- Problem requirements:
In one to three sentences, explain why the R script described in the blog post about the elephant toy was created.

- Text excerpt:
[Start of Attachment]
Markov The Elephant

2 minute read

To kick off my blog, here is a fun little math problem that came to me recently.

Last year my kids got an elephant toy which tossed balls in the air while playing incredibly loud music. They LOVE it. Each time it tosses a ball in the air, it has roughly a 50% chance of falling into the elephant’s left ear and being tossed into the air again. Otherwise, it falls into the elephant’s right ear and is deposited at the elephant’s feet (I think the designers played a little fast and loose with elephant physiology).

Elephant Toy

While trying to block out the penetrating music, I started to wonder about the odds of cycling a given number of times. Since the toy comes with 5 balls, how likely is it for it to cycle 20 times?

To answer this, I created an R script that takes a given number of starting balls, a success probability, and a number of trials (a trial being a full cycle of all remaining balls). It then generates a transition matrix to all possible states (numbers of remaining balls) and applies the matrix to the starting state for each trial. I output the results as a heat map of probabilities of remaining balls per trial. For example, for 5 balls, looks like this: Elephant State Probabilities
There is a greater than 99.9% probability that it will not go to 20 cycles. Whew!

…but that is assuming there are even odds each time a ball is launched in the air. What if I do something drastic and give the balls only a 10% chance of falling out per cycle? Elephant State Probabilities II
Now there is only a 52% chance of terminating by the 20th cycle. Even the relatively small 10% chance of failure catches up fairly quickly.

…but that’s OK, my daughter is very happy to start it up again!

Written on December 1, 2015
[End of Attachment]
- Record set:
[Start of Attachment]
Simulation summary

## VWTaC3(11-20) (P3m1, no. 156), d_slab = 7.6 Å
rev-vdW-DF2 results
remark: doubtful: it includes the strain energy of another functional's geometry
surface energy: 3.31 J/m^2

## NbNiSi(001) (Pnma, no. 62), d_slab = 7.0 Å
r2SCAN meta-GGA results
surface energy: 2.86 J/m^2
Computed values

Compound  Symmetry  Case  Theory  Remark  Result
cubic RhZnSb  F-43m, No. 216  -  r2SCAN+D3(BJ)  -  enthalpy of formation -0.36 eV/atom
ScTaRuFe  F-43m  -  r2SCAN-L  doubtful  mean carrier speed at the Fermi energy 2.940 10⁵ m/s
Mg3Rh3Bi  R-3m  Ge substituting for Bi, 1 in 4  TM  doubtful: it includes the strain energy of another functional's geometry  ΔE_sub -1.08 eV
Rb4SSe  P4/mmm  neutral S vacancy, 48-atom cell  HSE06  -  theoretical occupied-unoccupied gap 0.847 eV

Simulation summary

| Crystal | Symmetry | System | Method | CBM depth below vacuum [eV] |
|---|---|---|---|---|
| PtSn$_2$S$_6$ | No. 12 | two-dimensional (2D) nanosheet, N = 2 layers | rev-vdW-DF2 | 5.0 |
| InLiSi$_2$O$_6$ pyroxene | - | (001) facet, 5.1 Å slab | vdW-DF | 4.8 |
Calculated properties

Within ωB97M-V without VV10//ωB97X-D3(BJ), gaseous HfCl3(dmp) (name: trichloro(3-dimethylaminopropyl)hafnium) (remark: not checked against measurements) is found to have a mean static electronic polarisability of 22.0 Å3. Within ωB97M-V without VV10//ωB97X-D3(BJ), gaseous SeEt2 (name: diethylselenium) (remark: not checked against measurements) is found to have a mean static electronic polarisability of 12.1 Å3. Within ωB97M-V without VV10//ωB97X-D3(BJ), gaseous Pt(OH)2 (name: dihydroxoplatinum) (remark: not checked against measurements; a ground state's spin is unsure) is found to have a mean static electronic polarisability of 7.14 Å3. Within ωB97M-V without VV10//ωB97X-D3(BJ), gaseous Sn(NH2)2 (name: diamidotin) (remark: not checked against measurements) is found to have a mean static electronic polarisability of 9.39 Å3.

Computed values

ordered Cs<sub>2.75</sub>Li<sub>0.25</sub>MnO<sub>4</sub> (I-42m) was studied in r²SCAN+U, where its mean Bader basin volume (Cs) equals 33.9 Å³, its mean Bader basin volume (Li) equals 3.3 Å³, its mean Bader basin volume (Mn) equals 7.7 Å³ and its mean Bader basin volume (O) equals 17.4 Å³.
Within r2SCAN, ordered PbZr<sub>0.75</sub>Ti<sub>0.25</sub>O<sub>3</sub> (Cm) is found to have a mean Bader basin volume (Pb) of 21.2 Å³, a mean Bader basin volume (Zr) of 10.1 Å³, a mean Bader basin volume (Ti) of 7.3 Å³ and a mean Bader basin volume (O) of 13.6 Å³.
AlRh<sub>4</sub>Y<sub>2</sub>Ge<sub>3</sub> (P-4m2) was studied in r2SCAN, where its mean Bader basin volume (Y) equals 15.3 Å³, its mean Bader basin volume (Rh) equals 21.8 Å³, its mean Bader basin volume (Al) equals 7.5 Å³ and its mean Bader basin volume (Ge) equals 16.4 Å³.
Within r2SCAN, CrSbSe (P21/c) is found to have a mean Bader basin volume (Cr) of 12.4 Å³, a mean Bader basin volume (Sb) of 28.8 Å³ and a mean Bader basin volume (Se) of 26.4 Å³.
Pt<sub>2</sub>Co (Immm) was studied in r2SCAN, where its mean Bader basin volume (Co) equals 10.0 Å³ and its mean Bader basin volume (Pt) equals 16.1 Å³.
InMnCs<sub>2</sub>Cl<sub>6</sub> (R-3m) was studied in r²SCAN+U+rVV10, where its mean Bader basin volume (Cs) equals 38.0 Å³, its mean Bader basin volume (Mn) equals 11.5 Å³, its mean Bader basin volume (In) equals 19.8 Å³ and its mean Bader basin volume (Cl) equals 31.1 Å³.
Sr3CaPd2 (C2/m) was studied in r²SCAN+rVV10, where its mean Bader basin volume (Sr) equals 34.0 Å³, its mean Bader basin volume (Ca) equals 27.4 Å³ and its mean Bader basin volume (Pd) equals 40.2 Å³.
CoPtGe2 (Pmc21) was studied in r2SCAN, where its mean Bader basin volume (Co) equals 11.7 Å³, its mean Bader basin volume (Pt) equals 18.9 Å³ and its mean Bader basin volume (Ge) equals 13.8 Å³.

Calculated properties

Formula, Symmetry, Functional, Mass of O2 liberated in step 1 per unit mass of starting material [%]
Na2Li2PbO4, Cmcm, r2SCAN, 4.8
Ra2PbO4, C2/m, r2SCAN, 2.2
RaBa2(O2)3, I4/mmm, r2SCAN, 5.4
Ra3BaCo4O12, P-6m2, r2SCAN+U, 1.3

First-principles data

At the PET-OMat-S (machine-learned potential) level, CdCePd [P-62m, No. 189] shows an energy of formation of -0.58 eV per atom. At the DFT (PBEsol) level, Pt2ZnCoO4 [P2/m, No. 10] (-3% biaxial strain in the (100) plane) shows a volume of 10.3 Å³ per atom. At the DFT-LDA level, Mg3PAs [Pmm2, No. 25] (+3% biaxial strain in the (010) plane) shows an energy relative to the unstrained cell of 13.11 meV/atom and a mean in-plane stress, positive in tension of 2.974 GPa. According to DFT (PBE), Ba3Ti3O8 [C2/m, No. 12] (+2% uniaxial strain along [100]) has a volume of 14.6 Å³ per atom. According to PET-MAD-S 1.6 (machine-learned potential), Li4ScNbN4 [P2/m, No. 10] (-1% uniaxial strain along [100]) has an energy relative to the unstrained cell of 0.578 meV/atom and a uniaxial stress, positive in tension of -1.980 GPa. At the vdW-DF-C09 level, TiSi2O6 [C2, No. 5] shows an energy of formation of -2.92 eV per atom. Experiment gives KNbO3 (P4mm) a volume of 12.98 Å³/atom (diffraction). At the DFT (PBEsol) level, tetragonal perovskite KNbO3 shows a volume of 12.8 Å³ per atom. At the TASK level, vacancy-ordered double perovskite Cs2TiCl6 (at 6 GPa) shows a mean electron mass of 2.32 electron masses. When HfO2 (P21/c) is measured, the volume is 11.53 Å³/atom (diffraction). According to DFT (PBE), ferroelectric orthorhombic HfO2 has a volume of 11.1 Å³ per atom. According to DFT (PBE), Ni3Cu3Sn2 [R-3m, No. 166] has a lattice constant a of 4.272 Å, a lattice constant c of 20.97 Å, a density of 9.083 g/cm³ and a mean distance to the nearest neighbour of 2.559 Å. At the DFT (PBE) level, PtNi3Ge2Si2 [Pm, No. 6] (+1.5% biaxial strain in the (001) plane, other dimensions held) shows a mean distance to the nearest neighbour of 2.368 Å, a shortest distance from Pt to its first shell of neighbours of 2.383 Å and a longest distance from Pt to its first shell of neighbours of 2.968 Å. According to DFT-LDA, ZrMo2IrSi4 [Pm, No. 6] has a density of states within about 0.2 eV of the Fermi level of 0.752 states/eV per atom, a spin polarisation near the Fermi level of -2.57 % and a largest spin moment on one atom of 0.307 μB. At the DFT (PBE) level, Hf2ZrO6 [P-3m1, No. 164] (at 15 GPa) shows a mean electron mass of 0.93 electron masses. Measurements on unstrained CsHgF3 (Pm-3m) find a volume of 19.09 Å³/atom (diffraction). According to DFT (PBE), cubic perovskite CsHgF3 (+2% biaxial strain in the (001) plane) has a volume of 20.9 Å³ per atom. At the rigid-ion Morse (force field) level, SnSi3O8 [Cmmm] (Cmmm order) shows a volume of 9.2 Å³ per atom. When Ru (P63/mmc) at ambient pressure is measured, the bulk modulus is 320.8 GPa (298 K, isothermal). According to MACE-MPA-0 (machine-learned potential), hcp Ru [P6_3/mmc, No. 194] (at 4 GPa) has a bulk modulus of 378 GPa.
[End of Attachment]
- Your response:
The R script was created to answer how likely the toy is to cycle 20 times, given that it comes with 5 balls. The question arose when the author started to wonder about the odds of cycling a given number of times.